◆ Text block:
━━━━━━━━

While ‘New Kashmir’ countenanced the continuance of princely rule
in some form, the memorandum the National Conference submitted
to a British cabinet mission to India in early 1946 took a more
militant tone. In this, the party took strong exception to the terms of
the treaty a century earlier, under which a local warlord acquired the
Kashmir Valley. It was the treaty which had established Dogra
princely rule over the Valley – and the National Conference now
demanded what amounted to its annulment: ‘We wish to declare that
no sale deed however sacrosanct can condemn more than four million
men and women to servitude of an autocrat when will to live under
this rule is no longer there’, Sheikh Abdullah declared in a telegram
sent to the cabinet mission while they were in Srinagar. ‘People of
Kashmir are determined to mould their own destiny and we appeal to
Mission to recognise justice and strength of our cause.’27
‘Quit Kashmir’ was a slogan that resounded around the Valley in
the spring of 1946. It was an echo of the Congress’s ‘Quit India’
campaign of a few years earlier. The target of Kashmir’s mass agitation,
though, was not the British but their own maharaja. The ‘Quit
Kashmir’ movement seems more formidable in retrospect than it did
at the time, and provided no immediate threat to princely rule. Yet it
strengthened Sheikh Abdullah’s political primacy in the Valley, caught
the mood which was increasingly hostile to the maharaja and his
family, and wrong-footed rival parties.28 It was arguably the biggest
organised political mobilisation the Kashmir Valley had seen – and
was the movement that won the attention and applause of Rajani
Palme Dutt. The concept of the sovereignty of the people which had
been part-expressed in the ‘New Kashmir’ document was more
powerfully achieved on the streets. The maharaja responded to the
threat to his rule with repression. Hundreds of National Conference
activists were rounded up, and on 20 May 1946, Sheikh Abdullah
himself was arrested.


In the face of mass arrests, the communist network helped sustain
the larger National Conference as an underground political force.
Several leaders of the National Conference, including Sheikh
Abdullah’s principal lieutenant Bakshi Ghulam Mohammad and the
leftist G.M. Sadiq, managed to sidestep arrest and reach Lahore. From
there, they sought to organise protests and publish party literature.
Ghulam Mohiuddin Kara (or Qarra) – a founder member of the
National Conference who recounted that in 1942 he had been ‘won
over to the Communist cause through the Bedis’29 – went underground.

━━━━━━━━

◆ Directions:
List every person who is individually mentioned by name in the text on the "Quit Kashmir" movement, leaving out anyone referred to only by title or under a shared family name.

◆ Source material:
━━━━━━━━

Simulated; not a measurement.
{"formula": "CsVOF3", "space_group": "Pbam", "property": "band gap", "method": {"name": "HSE06, without phonons or spin–orbit coupling", "program": "dft", "known_error": "In our tests on seven magnetic oxides of Ti or V, HSE06's gap was 0.9 to 2.2 eV wider than the measured one."}, "notes": ["Whether the gap is direct is judged in the zone of the magnetic cell, which is twice as large as the crystal's primitive cell and folds its bands.", "Excitations within a partly filled d shell can absorb light far below this gap.", "The remaining notes are on the crystal's structure and ground state.", "r²SCAN+U can choose the wrong magnetic order, or give one to a crystal that really has none.", "A U can give moments to a compound with one d electron that really has none, as it does the metal SrVO₃, and VO₂, whose ions really pair."], "structure": {"cell": {"a": 9.118, "b": 11.584, "c": 3.909}, "sites": [["Cs", "4g", 0.007, 0.1981, 0], ["V", "4h", 0.1777, 0.5317, 0.5], ["O", "4h", 0.165, 0.9703, 0.5], ["F", "4g", 0.1517, 0.5455, 0], ["F", "4h", 0.0451, 0.3999, 0.5], ["F", "4h", 0.2245, 0.6898, 0.5]], "relaxed_in": "r²SCAN+U (U = 1 eV on V)", "starting_structure": "a measured one from the Crystallography Open Database"}, "values": {"band_gap_eV": 4.34, "gap_type": "direct", "least_direct_gap_eV": 4.34, "sizes_of_the_largest_moments_within_atomic_spheres_μB": {"V": 0.73, "O": 0.11}}, "ground_state": {"method": "r²SCAN+U", "program": "dft", "energy_above_hull_meV_per_atom": 0, "band_gap_eV": 2.51, "magnetic_order": "antiferromagnetic"}, "run_times": {"this_property": ["HSE06 single point with band energies (48 atoms, 12 k-points, bands at 4 k-points, spin-polarised): 1.8 min on 32 vCPUs (AMD EPYC)."]}}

━━━━━━━━

◆ Response to the exercise:
The people individually mentioned by name are Sheikh Abdullah, Rajani Palme Dutt, Bakshi Ghulam Mohammad, G.M. Sadiq and Ghulam Mohiuddin Kara (or Qarra).